I am working on image data augmentation for the train set data and I have been writing code of augmentation. I have 12 classes in the dataset i.e. Grass, Flower, Fruits, Dust, and Leaves and the total number of images is about 5539. I have split the dataset as 70% of train and 15% for both of Valid and test respectively. Train folder also consists of Grass, Flower, Fruits, Dust, and Leaves subfolders. However, after augmentation, all of the augmented data has been correctly augmented but stored somewhere in the train folder but not in their respective class subfolder

In short, for example in the train folder, I have a sub-folder i.e. Black-grass folder that has 325 image data. Afterward, I want to generate 100 augmented data in the grass folder that is already been exists in the train folder. I do not want to generate a new folder into the train folder.

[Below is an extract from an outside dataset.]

Computed values

| Compound | Symmetry | measured | Theory | Result |
|---|---|---|---|---|
| HgAsSb | P4/nmm | - | DFT-PBEsol | ρ 9.056 g/cm^3; average nearest-neighbor distance 2.793 Å; lattice parameter along the a axis 4.108 Å; cell parameter along the c axis 8.636 Å; mean bond length between the As site and its 6 nearest neighbours 2.872 Å |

I want that, all augmented data will be stored in their own existed folder with their raw data

My code:

from keras.preprocessing.image import ImageDataGenerator

datagen = ImageDataGenerator(
    rotation_range=45,
    width_shift_range=0.2,
    height_shift_range=0.2,
    shear_range = 0.2,
    zoom_range = 0.2, 
    horizontal_flip=True,
    fill_mode = 'nearest')

i = 0

for batch in datagen.flow_from_directory(directory = ('/content/dataset/train'),
                                         batch_size = 32,
                                         target_size = (256, 256),
                                         color_mode = ('rgb'),
                                         save_to_dir = ('/content/dataset/train'),
                                         save_prefix = ('aug'),
                                         save_format = ('png')):
  i += 1
  if i > 5:
    break

Using Platform: Google collaboratory Directory picture


Solution

  • solution code is shown below

    import tensorflow as tf
    import cv2
    import os
    import numpy as np
    from tensorflow.keras.preprocessing.image import ImageDataGenerator
    sdir= r'c:\temp\people\dtest' # set this to the directory holding the images
    ext='jpg' # specify the extension foor the aufmented images
    prefix='aug' #set the prefix for the augmented images
    batch_size=32 # set the batch size
    passes=5  # set the number of time to cycle the generator
    datagen = ImageDataGenerator( rotation_range=45, width_shift_range=0.2, height_shift_range=0.2, shear_range = 0.2,
                                    zoom_range = 0.2,  horizontal_flip=True, fill_mode = 'nearest')
    data=datagen.flow_from_directory(directory = sdir, batch_size = batch_size,  target_size = (256, 256),
                                     color_mode = 'rgb', shuffle=True)
    for i in range (passes):
        images, labels=next(data)
        class_dict=data.class_indices
        new_dict={}
        # make a new dictionary with keys and values reversed
        for key, value in class_dict.items(): # dictionary is now {numeric class label: string of class_name}
            new_dict[value]=key    
        for j in range (len(labels)):                
            class_name = new_dict[np.argmax(labels[j])]         
            dir_path=os.path.join(sdir,class_name )         
            new_file=prefix + '-' +str(i*batch_size +j) + '.'  + ext       
            img_path=os.path.join(dir_path, new_file)        
            img=cv2.cvtColor(images[j], cv2.COLOR_BGR2RGB)
            cv2.imwrite(img_path, img)
    print ('*** process complete')  
    

    this will create the augmented images and store them in the associated class directories.